Puttees provided the soldier’s leg support, prevented dirt and insects entering both boots and trousers and provided a measure of protection against the weather and abrasions. When wrapped properly, puttees helped to insulate the leg from cold weather and to reduce injury without restricting movement. In hot weather, the material breathed and could be removed and washed. Importantly, puttees could be used as a dressing or splint, or to provide support to a part of the body.

… and not so good in others

While puttees helped to prevent or at least reduce damage to soldiers’ legs, they could also cause harm. Once they became wet and if worn in cold weather, the puttees could cause frostbite and extreme pain. Also, “tightly wrapped puttees might have encouraged or aggravated trench foot by restricting blood flow to the feet. Trench foot was prevented by keeping boots well-oiled and generously sized, loosening the puttees, rubbing oil into feet and lower legs and wearing clean, dry socks”. (Canadian War Museum Artifact Backgrounder on Puttees)

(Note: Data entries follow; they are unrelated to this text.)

First-principles data

formula & space group & case & method & volume [A^3/atom] \\
\hline
Li2AgAsSeS3 & Cm & +2.4% biaxial strain in the (100) plane & r2SCAN meta-GGA & 22.2 \\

formula & symmetry & functional & elastic stiffness constant C$_{33}$ [GPa] & elastic stiffness constant C$_{44}$ [GPa] & elastic stiffness constant C$_{66}$ [GPa] & experiment \\
\hline
zinc aluminate spinel & Fd$\bar{3}$m, no. 227 & PBEsol & 291 & 139 & 139 & C44 = 139 GPa (spinel, single crystal, 298 K, Brillouin scattering) \\
La3S4 & I-43d & revPBE+D3 & 137 & 35.8 & 35.8 & - \\
tetragonal thulium(III) phosphate (TmPO$_{4}$) & I4$_{1}$/amd, no. 141 & r²SCAN & 403 & 87.6 & 23.3 & C44 = 67 GPa (zircon, earlier measurement), C66 = 16 GPa (zircon, earlier measurement) \\
rock salt potassium bromide & - & rev-vdW-DF2 & 40.7 & 5.0 & 5.0 & C44 = 5.2 GPa (NaCl structure, single crystal, 77 K, adiabatic) \\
{"compound": "TiMoN2", "space_group": "P-6m2", "system": "+0.8% (0001) biaxial strain", "method": "LAK", "D(E) averaged from about 0.2 eV below to about 0.2 eV above E_F [states/eV per atom]": 0.271, "average v_F [10⁵ m/s]": 2.144}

Fe-Co compound FeCo₃ in P4/mmm by r2SCAN → ρλ product along the least favorable axis 9.92 ×10⁻¹⁶ Ω m², current spin polarization 54 %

Computed values

Cs2Li3GaO4 (space group Ibam) was studied in r²SCAN, where its Ga quadrupolar coupling magnitude equals 30.1 MHz, its highest Ga NQR frequency equals 15.0 MHz, its principal EFG component Vzz at the O site equals 5.89 ×10²¹ V/m², its η of the EFG at O equals 0.18, its O quadrupolar coupling magnitude equals 3.65 MHz and its highest O NQR frequency equals 1.09 MHz.

Within r²SCAN, Sc2TiZn3 (space group #123) is found to have a Ti quadrupolar coupling magnitude of 5.51 MHz and a highest Ti NQR frequency of 1.10 MHz.

NbPdAuZn (space group #99) was studied in r²SCAN, where its Pd quadrupolar coupling magnitude equals 41.9 MHz, its highest Pd NQR frequency equals 12.6 MHz, its principal EFG component Vzz at the Zn site equals -0.33 ×10²¹ V/m², its η of the EFG at Zn equals 0.00, its Zn quadrupolar coupling magnitude equals 0.965 MHz and its highest Zn NQR frequency equals 0.289 MHz.

K4Ru2OCl10 (potassium μ-oxo-bis(pentachlororuthenate(IV))) (space group #139) was studied in r²SCAN+rVV10, where its O quadrupolar coupling magnitude equals 0.819 MHz and its highest O NQR frequency equals 0.246 MHz.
Within r²SCAN, Ag2SiS3 in Cc (uniaxially strained by -2% along [010]) (remark: without LO-TO splitting) is found to have a top zone-centre optical mode of 579 cm-1.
{"formula": "GaInMgO4", "sg": "Imma", "xc": "DFT-LDA", "average electron effective mass [m0]": 0.26}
First-principles data

Task: estimate the PBE+D3(BJ) result for β-indium(II) selenide.
Answer: lattice constant a 4.020 Å, lattice constant c 16.71 Å, density 5.504 g/cm³, mean distance to the nearest neighbour 2.655 Å and mean spacing of the layers 8.357 Å
In the lab, it shows a = 4, c = 16.62 Å (β, exfoliated flakes, X-ray diffraction) and a density of 5.55 g/cm³ (hexagonal).

Q: What does PBE give for H substituting for O (site 6 of 6) in TaNbO5 (P2/m) (5% H)?
A: The lattice constant a is 5.803 Å, the lattice constant b is 3.602 Å, the lattice constant c is 11.93 Å, the mean distance from the doped site to its 2 nearest neighbours is 2.013 Å and the change in volume per atom is -0.249 %.

Q: What does PBEsol give for RbNaH2O2 (Pm)?
A: The lattice constant a is 4.206 Å, the lattice constant b is 4.027 Å and the lattice constant c is 5.922 Å.

Q: What does LDA give for a substitutional Sn impurity at the Al site (Sn_{Al}) (site 5 of 5) in GaAl5N6 (Cm) (with 10% tin)?
A: The lattice constant a is 11.52 Å, the lattice constant b is 3.133 Å, the lattice constant c is 7.478 Å, the mean distance from the doped site to its 4 nearest neighbours is 2.124 Å and the change in volume per atom is 4.335 %.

Simulation summary

In2AlN3 (Cmc21), +1% biaxial strain in the (001) plane; PBE; mean atomic volume 14.2 Å³ per atom
Co3 Ni1 (P2/m), +0.5% uniaxial strain parallel to [001]; MACE-MPA-0 (machine-learned potential); mean atomic volume 10.9 Å³ per atom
First-principles data

At the r2SCAN+D3(BJ)-ATM level, Li2ZrCl6 in R-3 shows a calculated band gap of 3.98 eV. According to HSE06, Be5S4Te in I-4m2 has a calculated band gap of 2.24 eV. According to r2SCAN0, LiLa2AuO2Te2 in P-4m2 has a calculated band gap of 2.90 eV. At the OFR2 level, CaAgLaGa in F-43m shows a calculated band gap of 0.00 eV.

but they’re Still relevant today

In the Second World War the Regiment’s puttees were replaced largely with canvas web anklets. Puttees are, however, still used today in sport such as hiking, climbing, cross-country skiing and backpacking. Their lightweight, breathable and multi-purpose nature make them practical gear to have to get by with less but still stay safe, healthy and comfortable on the trail.